STUDY TEXT Block Start

Example where I am trying to pull everything named "type" below into a vector or flat list that I can pull in as a dataframe variable. I named the folder and message level for convenience. Anyone have model code that can help?

library(tidyverse)
    
l <- list(folder_1 = list(
  `msg_1-1` = list(type = "message",
               subtype = "channel_join",
               ts = "1585771048.000200",
               user = "UFUNNF8MA",
               text = "<@UFUNNF8MA> has joined the channel"),
  `msg_1-2` = list(type = "message",
                   subtype = "channel_purpose",
                   ts = "1585771049.000300",
                   user = "UNFUNQ8MA",
                   text = "<@UNFUNQ8MA> set the channel purpose: Talk about xyz")),
  folder_2 = list(
    `msg_2-1` = list(type = "message",
                  subtype = "channel_join",
                  ts = "1585771120.000200",
                  user = "UQKUNF8MA",
                  text = "<@UQKUNF8MA> has joined the channel")) 
)

# gets a specific element
print(l[[1]][[1]][["type"]])

# tried to get all elements named "type", but am not at the right list level to do so
print(purrr::map(l, "type"))

Solution

  • Related to those provided by @Duck & @Abdessabour Mtk yesterday, purrr has a function map_depth() that will let you get a named attribute if you know its name and how deep it is in the hierarchy. REALLY useful when crawling this big nested lists, and is a simpler solution to the nested map() calls above.

    purrr::map_depth(l, 2, "type")

STUDY TEXT Block End

ASSIGNED TASK 1:
Check these statements against the purrr text and reply yes or no to each, quoting the words that decide it: (a) the folder and message level were named for convenience; (b) the subtype of `msg_2-1` is "channel_purpose"; (c) map_depth() is a simpler solution than the nested map() calls.
ASSIGNED TASK 2:
In the purrr text, which user value is given for `msg_1-2`?

RECORDS PROVIDED Block Start

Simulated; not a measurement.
{"formula": "VWO4", "space_group": "Pbcn", "property": "relaxed structure and formation energy", "method": {"name": "r²SCAN+U (U = 1 eV on V and 3 eV on W)", "program": "dft", "known_error": "On oxides and halides with a U in our tests, it missed measured formation enthalpies by 0.03 eV per atom and volumes by 1% on average. Its competing phases and elements may have used any of our builds. Put on one zero, their energies agreed within 0.13 meV per atom in nine of ten, but about one magnetic run in fifty ended in another state."}, "notes": ["A learned potential took the relaxation's first steps, and DFT finished it. No distortion of lower symmetry was looked for, except any that an order of spins or orbitals brings, so the crystal may be unstable against one.", "The values with spin–orbit coupling rest on a further run, with no atom moved and the spins started along c. All the others leave it out.", "The hull is built from a list of measured and predicted phases of these elements, in the same method. Most of those were relaxed by a learned potential and then loosely by DFT, which in a few left the potential's cell as it was.", "The energies of the metals with a U, and of O₂, F₂ and Cl₂, each have a shift that is fitted to measured formation enthalpies.", "A label such as O1 counts that element's sites, in the structure's order.", "The formation energy is relative to V's fitted energy, W's fitted energy and O₂'s fitted energy.", "The formation energy isn't corrected for spin–orbit coupling.", "The magnetic orders were compared without spin–orbit coupling, which is strong on W, and can change which is lowest.", "r²SCAN+U can choose the wrong magnetic order, or give one to a crystal that really has none."], "caution": "Some of these results are doubtful; see the notes after them.", "structure": {"cell": {"a": 4.505, "b": 11.538, "c": 4.902}, "sites": [["V", "4c", 0, 0.0633, 0.25], ["W", "4c", 0, 0.322, 0.25], ["O", "8d", 0.232, 0.1918, 0.0752], ["O", "8d", 0.247, 0.0658, 0.5804]], "relaxed_in": "r²SCAN+U (U = 1 eV on V and 3 eV on W)", "before_relaxation": {"source": "a calculated one from the Materials Project", "space_group": "Pbcn", "cell": {"a": 4.58, "b": 11.982, "c": 4.912}, "sites": [["V", "4c", 0, 0.0636, 0.25], ["W", "4c", 0, 0.3243, 0.25], ["O", "8d", 0.2298, 0.1924, 0.0681], ["O", "8d", 0.2446, 0.061, 0.5904]]}}, "values": {"formation_energy_eV_per_atom": -2.282, "energy_above_hull_meV_per_atom": 51, "band_gap_eV": 0.0, "states_at_fermi_level_per_eV_per_atom": 0.06, "unenhanced_sommerfeld_coefficient_mJ_per_K2_per_mol_of_atoms": 0.13, "density_g_per_cm3": 7.79, "volume_Å3_per_atom": 10.62, "magnetic_order": "ferromagnetic", "kind_of_order_is_decided_in_this_method": true, "net_moment_μB_per_formula_unit": 3.0, "band_gap_with_spin_orbit_eV": 0.0, "states_at_fermi_level_with_spin_orbit_per_eV_per_atom": 0.05, "dimensions_of_bonding": 3, "is_polar": false, "nearest_neighbours_Å": {"W–O": 1.91, "V–O": 1.97}, "neighbours": {"V": "6 O (2 at 1.97, 2 at 2.01 and 2 at 2.04 Å) [VO₆ octahedron, angles 85 to 95°]", "W": "6 O (2 at 1.91, 2 at 2.01 and 2 at 2.02 Å) [WO₆ octahedron, angles 84 to 95°]", "O1": "1 V at 2.01 Å and 2 W at 2.01 and 2.02 Å", "O2": "1 W at 1.91 Å and 2 V at 1.97 and 2.04 Å"}, "shortest_distances_of_other_pairs_Å": {"V–V": 2.85, "V–W": 2.98, "W–W": 3.72}, "lowest_mixture_of_other_formulas": [{"formula": "V2WO6", "space_group": "P4_2/mnm", "share_of_atoms": 0.75, "formation_energy_eV_per_atom": -2.421, "structure_is_from": "the Materials Project"}, {"formula": "WO2", "space_group": "P4_2/mnm", "share_of_atoms": 0.25, "formation_energy_eV_per_atom": -1.988, "structure_is_from": "the Materials Project"}], "energy_above_that_mixture_meV_per_atom": 31}, "notes_on_the_results": {"notes": ["The states at the Fermi level are averaged over about 0.1 eV. Its bands overlap so little that this average may be what gives it most of them, so they and the Sommerfeld coefficient are only rough.", "Through its 6 O, V shares edges with 2 V and 1 W, and corners with 6 W. Through its 6 O, W shares an edge with 1 V, and corners with 6 V and 4 W (W–O–W 135°).", "The crystal lies 51 meV per atom above another structure of this formula, one built by analogy with a form of CrWO₄, in space group Cmmm. That structure has a formation energy of −2.332 eV per atom and 10.9 Å³ per atom, and is listed with 6 atoms in its primitive cell. On its own mesh of k-points, that structure's gap is 0.3 eV in r²SCAN+U (a full calculation may find another magnetic order, and a gap that differs by about 1 eV).", "Occupations of the d shells' natural orbitals, out of 1 for each spin, with U = 1 eV on V and 3 eV on W: V, majority 0.94, 0.92, 0.29, 0.25 × 2 and minority 0.21, 0.20, 0.09, 0.08, 0.07; W, majority 0.89, 0.41, 0.39, 0.38, 0.33 and minority 0.35, 0.33, 0.24, 0.21, 0.19.", "The electrons with a U may settle in several states, and this is the lowest that a search found in this cell.", "It has no gap, as the valence and conduction bands overlap, by at least 0.12 eV.", "With spin–orbit coupling it has no gap, as the valence and conduction bands, of both spins together, overlap by at least 0.07 eV. Without it there is none, as they overlap by at least 0.12 eV. The two overlaps come from different k-points, so a change in them needn't all be the coupling's.", "The crystal comes out as a metal with its U, which suits insulators: a U favours moments, and an order of charges or orbitals that would open a gap can be missed."]}, "run_times": {"relaxation_and_ground_state": ["The learned potential PET-OMat, first guess at the structure, which DFT may not use (24 atoms): 11 s on 4 vCPUs (Intel Xeon).", "r²SCAN+U single point, 6 runs: from 8 s (24 atoms, 24 k-points, spin-polarised, light settings) to 3.9 min (48 atoms, 84 k-points, spin-polarised) on 4 vCPUs, summing to 6.4 min.", "r²SCAN+U single point, 25 runs (spin-polarised): from 10 s (24 atoms, 100 k-points, light settings) to 50 s (48 atoms, 75 k-points, light settings) on 16 vCPUs (AMD EPYC), summing to 11 min.", "r²SCAN+U single point, 2 runs (spin-polarised): 4 s (24 atoms, 336 k-points) and 5 s (48 atoms, 84 k-points) on one H100 GPU.", "r²SCAN+U search for the lowest filling of the orbitals, 2 runs (24 atoms, 12 k-points, spin-polarised, light settings): 33 s to 15 min each on 4 vCPUs (Intel Xeon).", "r²SCAN+U relaxation, 3 runs (spin-polarised): from 34 s (24 atoms, 168 k-points, 8 steps) to 4.1 min (48 atoms, 40 k-points, 13 steps) on 16 vCPUs (AMD EPYC), summing to 5.2 min.", "r²SCAN+U relaxation (48 atoms, 40 k-points, spin-polarised, 17 steps): 12 s on one H100 GPU.", "r²SCAN+U single point with band energies, 3 runs (24 atoms, 336 k-points, spin-polarised): from 20 s (bands at 44 k-points) to 36 s (bands at 186 k-points) on 16 vCPUs (AMD EPYC), summing to 76 s.", "r²SCAN+U single point with band energies (24 atoms, 336 k-points, bands at 35 k-points, spin-polarised): 4 s on one H100 GPU.", "r²SCAN+U single point with density of states (24 atoms, 108 k-points, 864-point k-mesh for the density of states, spin-polarised): 94 s on 4 vCPUs (Intel Xeon 6975P-C).", "r²SCAN+U+SOC single point with density of states (24 atoms, 108 k-points, 864-point k-mesh for the density of states): 6.8 min on 16 vCPUs (AMD EPYC).", "r²SCAN+U+SOC single point with band energies (24 atoms, 108 k-points, bands at 20 k-points): 3.9 min on 16 vCPUs (Intel Xeon).", "Together these used 9.2 vCPU-hours and 25 s of an H100."]}}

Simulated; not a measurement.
{"formula": "GdBiCu2O2S2", "space_group": "P4mm", "property": "magnetic ordering temperature, exchange couplings and magnons", "method": {"name": "r²SCAN fit to collinear orders' energies, with a classical Monte Carlo", "program": "The DFT code and UppASD 6.0.2", "known_error": "Our tests had too few crystals with such spins to give its error."}, "notes": ["The couplings are from the energies of collinear orders, with the relaxed crystal held. 14 runs were made, in cells of up to 32 atoms. The k-meshes have 24 to 40 points.", "The Curie–Weiss temperature is much rougher than an ordering temperature, and can have the wrong sign where couplings compete.", "A coupling's neighbours are the number of such pairs that an atom of its first site has, on average.", "With the same couplings, quantum spins S would have mean-field and Curie–Weiss temperatures (S + 1)/S times as large as these classical ones.", "The model leaves out the spins' dipolar energy, which matters where they order at a few kelvin.", "The values leave out spin–orbit coupling.", "The remaining notes are on the crystal's structure and ground state.", "r²SCAN binds monovalent Cu in oxides too weakly against divalent Cu and the metal, by about 0.1 eV for each Cu atom in our test against measurement. So it makes Cu₂O unstable against CuO and Cu, though the real one is stable.", "With spin–orbit coupling a gap in r²SCAN is usually too narrow, so it needn't be nearer the real one than the gap without.", "r²SCAN can choose the wrong magnetic order, or give one to a crystal that really has none."], "caution": "Some of these results are doubtful; see the notes after them.", "structure": {"cell": {"a": 3.844, "c": 8.521}, "sites": [["Gd", "1a", 0, 0, 0], ["Bi", "1b", 0.5, 0.5, 0.2894], ["Cu", "2c", 0.5, 0, 0.6583], ["O", "2c", 0.5, 0, 0.1475], ["S", "1a", 0, 0, 0.4978], ["S", "1b", 0.5, 0.5, 0.8322]], "relaxed_in": "r²SCAN", "starting_structure": "a calculated one from the Open Quantum Materials Database"}, "values": {"neel_temperature_K": 3.2, "mean_field_temperature_K": 8.0, "curie_weiss_temperature_K": -9.1, "model_keeps_the_order": true, "magnon_bandwidth_meV": 0.6, "fastest_magnon_speed_km_per_s": 0.25, "mean_spins_with_what_they_induce_μB": {"Gd": 7.0}, "chief_couplings": [{"pair": "Gd–Gd", "distance_Å": 3.84, "neighbours": 4, "spins": "opposed", "J_meV": -0.55}, {"pair": "Gd–Gd", "distance_Å": 5.44, "neighbours": 4, "spins": "parallel", "J_meV": -0.04}, {"pair": "Gd–Gd", "distance_Å": 7.69, "neighbours": 4, "spins": "parallel", "J_meV": 0.01}]}, "ground_state": {"method": "r²SCAN", "program": "dft", "energy_above_hull_meV_per_atom": 4, "magnetic_order": "antiferromagnetic"}, "notes_on_the_results": {"notes": ["They are fitted to E = −Σ J e·e over pairs of unit vectors, so a positive J favours parallel spins. There are 4 couplings, out to 8.5 Å, which take in those of longer bonds. Of the couplings, 1 is too small to tell from none, and taken as none. The fit misses the energies by 0.01 meV per spin, where those energies span 2.2 meV per spin.", "All of one atom's couplings add up to: Gd +2.06 meV. In such a sum each counts as positive where it favours this order. In the model, parallel spins lie 2.2 meV per spin above this order, with the structure held.", "In the model this order is stable against every small turn, so no spiral, canting or other order lies lower.", "In one direction its order has next to no stiffness, since its layers or chains are hardly coupled or since couplings cancel, and a lone layer or chain of such spins never quite orders. So the Monte Carlo's figure is only an estimate: the temperature at which the order spreads across the finite sample that was simulated, or across one of its layers. Whether and where the real crystal orders would depend on its anisotropy and on quantum fluctuations, which are left out.", "The magnons are from linear spin-wave theory without anisotropy. The long waves' speed in the slowest direction couldn't be settled.", "The remaining notes are on the crystal's structure and ground state.", "At its size, the gap in r²SCAN is typically 20 to 40% too narrow, by our tests, and can be under half the real one."]}, "run_times": {"this_property": ["r²SCAN single point, 10 runs (16 atoms, spin-polarised): from 17 s (36 k-points) to 51 s (40 k-points) on 4 vCPUs (Intel Xeon), summing to 5.4 min.", "r²SCAN single point, 4 runs (32 atoms, 24 k-points, spin-polarised): 22 to 28 s each on 16 vCPUs (Intel Xeon), summing to 1.8 min.", "UppASD, classical Heisenberg Monte Carlo temperature scan with the model's ground state and spin waves (2 spins and 12 couplings per cell, supercells of some thousands of spins): 32 s on 16 vCPUs (AMD EPYC).", "Together these used 58 vCPU-minutes."]}}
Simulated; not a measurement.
{"formula": "C19H14N2", "space_group": "P-1", "property": "relaxed structure and formation energy", "method": {"name": "r²SCAN+rVV10", "program": "dft", "known_error": "On molecular and organic crystals with hydrogen in our tests, none with a Hubbard U, it put 14 formation energies 0.1 eV per atom below their measured enthalpies, and made volumes 5% too small, on average. Its competing phases and elements may have used any of our builds. Put on one zero, their energies agreed within 0.13 meV per atom in nine of ten, but about one magnetic run in fifty ended in another state."}, "notes": ["The hull is built from a list of measured and predicted phases of these elements, in the same method. Most of those were relaxed by a learned potential and then loosely by DFT, which in a few left the potential's cell as it was.", "The formation energy leaves out zero-point energy, which matters with so much hydrogen.", "The cohesive energy is relative to free atoms, and not to free molecules.", "An organic compound can lie far above the hull and still keep, since its bonds change only over high barriers.", "The groups are judged by their atoms' distances, and leave out bonds to metals.", "A label such as C1 counts that element's sites, in the structure's order.", "The formation energy is relative to graphite, H₂ molecules and N₂ molecules.", "Our list of phases has no other structure of this formula, so none was compared.", "In a crystal of molecules, the gap in r²SCAN+rVV10 was typically 35 to 45% narrower than by G₀W₀ in our tests."], "structure": {"cell": {"a": 7.908, "b": 9.691, "c": 9.774, "alpha": 63.08, "beta": 84.7, "gamma": 86.44}, "sites": [["C", "2i", 0.0127, 0.3007, 0.2187], ["C", "2i", 0.0595, 0.8099, 0.1694], ["C", "2i", 0.0612, 0.7458, 0.3295], ["C", "2i", 0.0778, 0.1576, 0.3212], ["C", "2i", 0.0832, 0.2034, 0.8953], ["C", "2i", 0.082, 0.329, 0.5763], ["C", "2i", 0.1133, 0.4303, 0.1591], ["C", "2i", 0.2095, 0.7531, 0.3976], ["C", "2i", 0.2239, 0.3415, 0.6424], ["C", "2i", 0.2262, 0.2801, 0.8024], ["C", "2i", 0.2418, 0.1467, 0.3668], ["C", "2i", 0.2795, 0.4202, 0.2016], ["C", "2i", 0.3414, 0.2771, 0.3087], ["C", "2i", 0.3584, 0.93, 0.7868], ["C", "2i", 0.3774, 0.2951, 0.8715], ["C", "2i", 0.3849, 0.5597, 0.1316], ["C", "2i", 0.4247, 0.8045, 0.931], ["C", "2i", 0.4304, 0.1765, 0.0089], ["C", "2i", 0.4727, 0.429, 0.8], ["H", "2i", 0.0008, 0.0554, 0.3657], ["H", "2i", 0.0645, 0.5416, 0.0787], ["H", "2i", 0.0818, 0.1585, 1.0191], ["H", "2i", 0.0805, 0.3763, 0.4527], ["H", "2i", 0.1153, 0.6887, 0.8173], ["H", "2i", 0.1711, 0.8662, 0.0972], ["H", "2i", 0.2359, 0.9753, 0.813], ["H", "2i", 0.2934, 0.0357, 0.4462], ["H", "2i", 0.3359, 0.3963, 0.5693], ["H", "2i", 0.3357, 0.8832, 0.7076], ["H", "2i", 0.3618, 0.0694, 0.0685], ["H", "2i", 0.4452, 0.0261, 0.7291], ["H", "2i", 0.4347, 0.5237, 0.6936], ["H", "2i", 0.4683, 0.2661, 0.3459], ["N", "2i", 0.3308, 0.7569, 0.4537], ["N", "2i", 0.3355, 0.6749, -0.0006]], "relaxed_in": "r²SCAN+rVV10", "before_relaxation": {"source": "a measured one from the Crystallography Open Database", "space_group": "P-1", "cell": {"a": 8.058, "b": 9.918, "c": 9.956, "alpha": 62.21, "beta": 85.97, "gamma": 87.94}, "sites": [["C", "2i", 0.0181, 0.3002, 0.219], ["C", "2i", 0.0563, 0.8036, 0.1734], ["C", "2i", 0.057, 0.7438, 0.3309], ["C", "2i", 0.0825, 0.1596, 0.319], ["C", "2i", 0.0854, 0.2086, 0.8915], ["C", "2i", 0.0849, 0.3266, 0.5768], ["C", "2i", 0.1176, 0.4295, 0.1596], ["C", "2i", 0.2058, 0.7518, 0.3992], ["C", "2i", 0.2259, 0.3387, 0.6429], ["C", "2i", 0.2275, 0.2812, 0.8004], ["C", "2i", 0.2445, 0.1496, 0.3619], ["C", "2i", 0.2817, 0.4204, 0.1999], ["C", "2i", 0.3433, 0.279, 0.3038], ["C", "2i", 0.3606, 0.9302, 0.7911], ["C", "2i", 0.3787, 0.2959, 0.8696], ["C", "2i", 0.3866, 0.5601, 0.1315], ["C", "2i", 0.4253, 0.8045, 0.9344], ["C", "2i", 0.4313, 0.1777, 0.0052], ["C", "2i", 0.4727, 0.4291, 0.8002], ["H", "2i", 0.0159, 0.0692, 0.3599], ["H", "2i", 0.0737, 0.5259, 0.0919], ["H", "2i", 0.0862, 0.1682, 0.9986], ["H", "2i", 0.0862, 0.3657, 0.4692], ["H", "2i", 0.0944, 0.6919, 0.8099], ["H", "2i", 0.1536, 0.8512, 0.1088], ["H", "2i", 0.2534, 0.9685, 0.8117], ["H", "2i", 0.2886, 0.0536, 0.4317], ["H", "2i", 0.3233, 0.3852, 0.5789], ["H", "2i", 0.3442, 0.8922, 0.7181], ["H", "2i", 0.3702, 0.0836, 0.0567], ["H", "2i", 0.4373, 0.0156, 0.7419], ["H", "2i", 0.4377, 0.5136, 0.7061], ["H", "2i", 0.4543, 0.269, 0.3347], ["N", "2i", 0.325, 0.7563, 0.4541], ["N", "2i", 0.3358, 0.6753, 0.0009]]}}, "values": {"formation_energy_eV_per_atom": 0.03, "energy_above_hull_meV_per_atom": 187, "cohesive_energy_eV_per_atom": 5.36, "band_gap_eV": 2.76, "gap_is_direct": false, "least_direct_gap_eV": 2.81, "density_g_per_cm3": 1.35, "volume_Å3_per_atom": 9.5, "magnetic_order": "none", "covalent_groups_of_non_metals_per_formula_unit": {"C19H14N2": 1}, "dimensions_of_bonding": 0, "is_polar": false, "nearest_neighbours_Å": {"C–H": 1.08, "C–N": 1.16, "C–C": 1.38}, "neighbours": {"C1, C2, C4, C5, C6, C7, C9, C11, C13, C18 and C19": "1 H at 1.08 to 1.09 Å and 2 C at 1.38 to 1.40 Å (C–C–C 119 to 121°)", "C3, C10, C12 and C15": "3 C at 1.39 to 1.48 Å", "C8": "1 N at 1.16 Å and 1 C at 1.42 Å (N–C–C 179°)", "C14": "3 H at 1.09 Å and 1 C at 1.50 Å", "C16 and C17": "1 N at 1.34 Å and 2 C at 1.39 to 1.50 Å", "H1, H2, H3, H4, H5, H6, H7, H8, H9, H10, H11, H12, H13 and H14": "1 C at 1.08 to 1.09 Å", "N1": "1 C at 1.16 Å", "N2": "2 C at 1.34 Å (119° apart)"}, "lowest_mixture_of_other_formulas": [{"formula": "C", "share_of_atoms": 0.486}, {"formula": "CH4", "space_group": "I-43m", "share_of_atoms": 0.286, "formation_energy_eV_per_atom": -0.258, "structure_is_from": "the Materials Project"}, {"formula": "NH3", "space_group": "P2_13", "share_of_atoms": 0.229, "formation_energy_eV_per_atom": -0.365, "structure_is_from": "the Materials Project"}], "energy_above_that_mixture_meV_per_atom": 187}, "measured": ["Measured at 150 K: a = 8.058 Å, b = 9.918 Å, c = 9.956 Å, α = 62.21°, β = 85.97° and γ = 87.94° (Chem.Commun., 2011; COD 7106887). The relaxed volume is 5.3% smaller. In the measured cell, the relaxed fractional coordinates put every atom but H within 0.07 Å of its measured place, and every H within 0.20 Å. A measured place of H is often rough, above all where it was found with X-rays, which hardly see H and put it too near the atom that it is bonded to."], "notes_on_the_results": {"notes": ["DFT reaches this structure both by itself and after a learned potential has taken the relaxation's first steps. No distortion of lower symmetry was looked for, except any that an order of spins or orbitals brings, so the crystal may be unstable against one.", "Its volume ends 5% smaller than in the measured structure from which it began. The calculation leaves out thermal and zero-point expansion.", "The strongest bonds, judged by their lengths, form separate C₁₉H₁₄N₂ groups, and the shortest contact between those is H–H at 2.24 Å. Between atoms other than H it is C–N at 3.19 Å.", "No moments survive from a start with parallel spins.", "The band gap is indirect, from the zone-boundary point k = (0.5, 0, 0.5) to the zone-boundary point k = (0, 0.5, 0). The least direct gap lies at a point near k = (0.05, 0.04, −0.15). Here k is in the reciprocal axes of the conventional cell."]}, "run_times": {"relaxation_and_ground_state": ["The learned potential PET-MAD, first guess at the structure, which DFT may not use (70 atoms): 62 s on 4 vCPUs (AMD EPYC).", "r²SCAN+rVV10 single point, 2 runs (70 atoms, 18 k-points, spin-polarised): 14 to 19 s each on 16 vCPUs (AMD EPYC).", "r²SCAN+rVV10 relaxation, 4 runs (70 atoms): from 11 s (18 k-points, 2 steps) to 30 s (18 k-points, 13 steps) on 16 vCPUs (AMD EPYC), summing to 87 s.", "r²SCAN+rVV10 single point with band energies, 3 runs (70 atoms, 18 k-points): from 17 s (bands at 30 k-points) to 19 s (bands at 64 k-points) on 16 vCPUs (AMD EPYC), summing to 54 s.", "Together these used 51 vCPU-minutes."]}}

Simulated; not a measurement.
{"formula": "ScTiCu4ZnGa", "space_group": "P4/mmm", "property": "optical response and colour of a metal", "method": {"name": "r²SCAN", "program": "dft", "known_error": "In our tests on 21 metals, its reflectance near 633 nm missed the measured one by 4 percentage points in the median, but by 19 to 28 in copper, TiN and AuAl₂, and in an earlier test by 38 in VN."}, "notes": ["The spectrum is that of independent particles, without local fields or spin–orbit coupling. The free electrons' damping isn't calculated, but taken as 0.1 eV. The transitions between bands are smeared by 0.1 eV, and their lifetimes, which would smooth peaks and dips, are left out.", "A reflectance is a flat surface's at normal incidence, and the colour is that of its mirror reflection in daylight. They and ε are means over polarisations. The film is free-standing and has that mean ε, and the sunlight is AM1.5G. The sphere is far smaller than the wavelength, and a value for a range is a mean over photon energy. The dip is the lowest clear local minimum from 390 to 750 nm, and its place is only rough.", "r²SCAN puts the filled d bands of Cu too high, so any transitions from them begin too low, in a true metal by some tenths of an eV.", "The lowest plasmon is taken as the first energy at which ε₁ rises through zero with an ε₂ under 2, or under 5 if that zero is sharp. The strongest peak of energy loss can lie far higher. Over 8 eV ε₁ often grazes zero, so the plasmon can be many eV wide, and another zero could have counted. Its energy hasn't been tested against measurement."], "values": {"unscreened_plasma_energy_of_free_electrons_eV": 4.17, "polarisation_of_plasmon_and_onset": "none, as they are those of the mean ε", "lowest_plasmon_eV": 14.44, "interband_onset_eV": null, "reflectance_percent": {"450 nm": 38, "550 nm": 39, "633 nm": 46, "650 nm": 48}, "permittivity_at_633_nm": {"ε1": -0.54, "ε2": 12}, "dip_in_reflectance": {"wavelength_nm": 440, "reflectance_percent": 38}, "interband_ε2": {"0.5 eV": 48, "0.75 eV": 29, "1 eV": 29, "1.25 eV": 30, "1.5 eV": 20, "2 eV": 11, "3 eV": 11, "5 eV": 14}, "plasmonic_quality_−ε1/ε2_at_633_nm": 0.05, "colour_CIELAB": {"L*": 69, "a*": 4, "b*": 2, "C*": 5}, "sunlight_absorbed_by_an_opaque_piece_percent": 47, "daylight_through_a_10_nm_film_percent": 39, "width_of_hyperbolic_range_eV": 0.0, "absorption_of_a_small_sphere_in_water_um2_per_um3": {"400 to 700 nm": 16, "700 to 1350 nm": 6.5}, "mean_interband_ε2_from_800_to_2500_nm": 30}, "structure": {"cell": {"a": 4.241, "c": 6.12}, "sites": [["Sc", "1a", 0, 0, 0], ["Ti", "1d", 0.5, 0.5, 0.5], ["Cu", "4i", 0, 0.5, 0.263], ["Zn", "1c", 0.5, 0.5, 0], ["Ga", "1b", 0, 0, 0.5]], "relaxed_in": "r²SCAN", "starting_structure": "a calculated one from the Open Quantum Materials Database"}, "ground_state": {"method": "r²SCAN", "program": "dft", "energy_above_hull_meV_per_atom": 22, "magnetic_order": "none"}, "notes_on_the_results": {"notes": ["The free electrons' plasma energy is 4.17 eV (4.1 across c and 4.2 along c). The mean ε₁ first rises through zero at 0.93 eV, but with an ε₂ of 30 that is too damped to count as a plasmon. The lowest zero that is sharp, or has little loss, is the plasmon at 14.44 eV.", "Up to 8 eV, the mean ε₂ of the transitions between bands has local peaks of 49 at 0.5 eV and 15 at 4.8 eV. It is already over 1 at 0.3 eV, the lowest energy that is looked at, so no onset is given. A clear window, in which it stays under 1 just above the plasmon, is looked for only where the plasmon lies under 5 eV.", "At 633 nm, by axis, ε is −1.3 + 12i across c and 0.92 + 12i along c. Depending on the polarisation, it reflects 47% across c and 44% along c, a contrast of 3 points.", "The absorption of a small sphere of it in water has no strong, clear peak between 0.5 and 5 eV, but rises to 38 μm² per μm³ by 5 eV. The sphere's plasmon needs ε₁ near −3.5 and a small ε₂.", "From 4.36 eV to 4.81 eV, ε₁ is negative for one polarisation and positive for another, and that is the widest of several such stretches. But to count as hyperbolic it has to be larger in size than ε₂ in both, and no such range is 0.05 eV wide. Within that stretch it comes nearest at 4.74 eV, where ε is 1.5 + 15i across c and −1.3 + 13i along c."]}, "run_times": {"this_property": ["r²SCAN single point with independent-particle optics (8 atoms, 500 k-points, 109 bands, k·p interpolation between the k-points): 57 s on 4 vCPUs (AMD EPYC)."]}}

RECORDS PROVIDED Block End

ANSWER AREA 1:
(a) Yes: "I named the folder and message level for convenience."
(b) No: "subtype = "channel_join""
(c) Yes: "is a simpler solution to the nested map() calls above"

ANSWER AREA 2:
"UNFUNQ8MA"